Banks not lending 'because they can't judge risk'
BANKS are not making loans to many viable companies because the lenders are incapable of judging the level of risk, the Credit Review Office complains in a report issued today.
Credit Review Office boss John Trethowan said banks are making loans to farms and low- and medium-risk companies but are not showing much appetite for lending to "more challenging but still viable businesses".
Mr Trethowan, who is responsible for looking at loans which have been refused by the banks, said lending to challenged businesses will be essential to support the recovery in the domestic economy.
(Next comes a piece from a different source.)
Calculated properties

* a-InGaZnO4 obtained at a quenching rate of 270 K ps⁻¹, O atom (bonded to 2 In and 2 Ga; 3.95 Å from the defect) at interstitial H (charge -1; as H on metal; nearest metals Ga at 1.5 Å, Zn at 2.5 Å, In at 2.6 Å, Zn at 2.9 Å and In at 3.3 Å): r2SCAN meta-GGA (remark: such values missed their lab check; a learned potential made the glass; usually not the lowest form at this charge) ¹⁷O quadrupole coupling constant (C_Q) 4.82 MHz, EFG tensor asymmetry 0.61
* atomic B on the stepped Mo(321) surface, B coverage 1.8 atoms/nm², lowest-energy site: rev-vdW-DF2 wavenumber ν̃ of the lowest of three localised boron vibrations in a static lattice 310 1/cm, median of the three boron vibration frequencies in the rigid-lattice approximation 363 1/cm, highest of the three B normal-mode frequencies in a rigid host 488 1/cm
* amorphous In-Ga-Zn oxide (In:Ga:Zn = 4:1:1), Ga atom (bonded to 5 O; 3.16 Å from the defect) at an O vacancy holding one H (charge +1; as H on metal; the missing O was bonded to 3 In and 1 Ga; nearest metals In at 2.2 Å, In at 2.3 Å, Zn at 2.8 Å, In at 2.8 Å and Ga at 3.3 Å): HSE06 on r2SCAN geometries (remark: such values missed their lab check; a learned potential made the glass; the sign means little, as η is near 1) ⁷¹Ga C_Q 6.6 MHz
* gas-phase dissociation YCl3(OMe2) → YCl3 + Me2O: B2GP-PLYP-D3(BJ)//ωB97X-D3(BJ) (remark: not checked against measurements) bond dissociation energy at 0 K 1.52 eV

While criticising the banks, however, he welcomed a new course for bank officials on lending to small companies provided by the Institute of Bankers in Ireland.
Mr Trethowan said that businesses and professional groups find banks to be "remote and somewhat binary" in their approach – they tend to only offer positive or negative responses to the companies' credit requests rather than trying to find workable lending solutions.
More than half of all refusals examined by the Credit Review Office are overturned, he said. That rate has been fairly consistent since the office was opened two years ago.
While criticising the banks, the office said both Allied Irish Banks and Bank of Ireland have achieved their €3.5bn targets for loans to small and medium-sized companies.
Lending of more than €8bn was sanctioned in 2012, he added. Around €2.5bn was new lending while the rest involved loans being rolled over.
The largest number of loans are issued in October and November as companies stock up for Christmas and buy cars for the January rush. Farmers also borrow in these months in order to fatten livestock over the winter.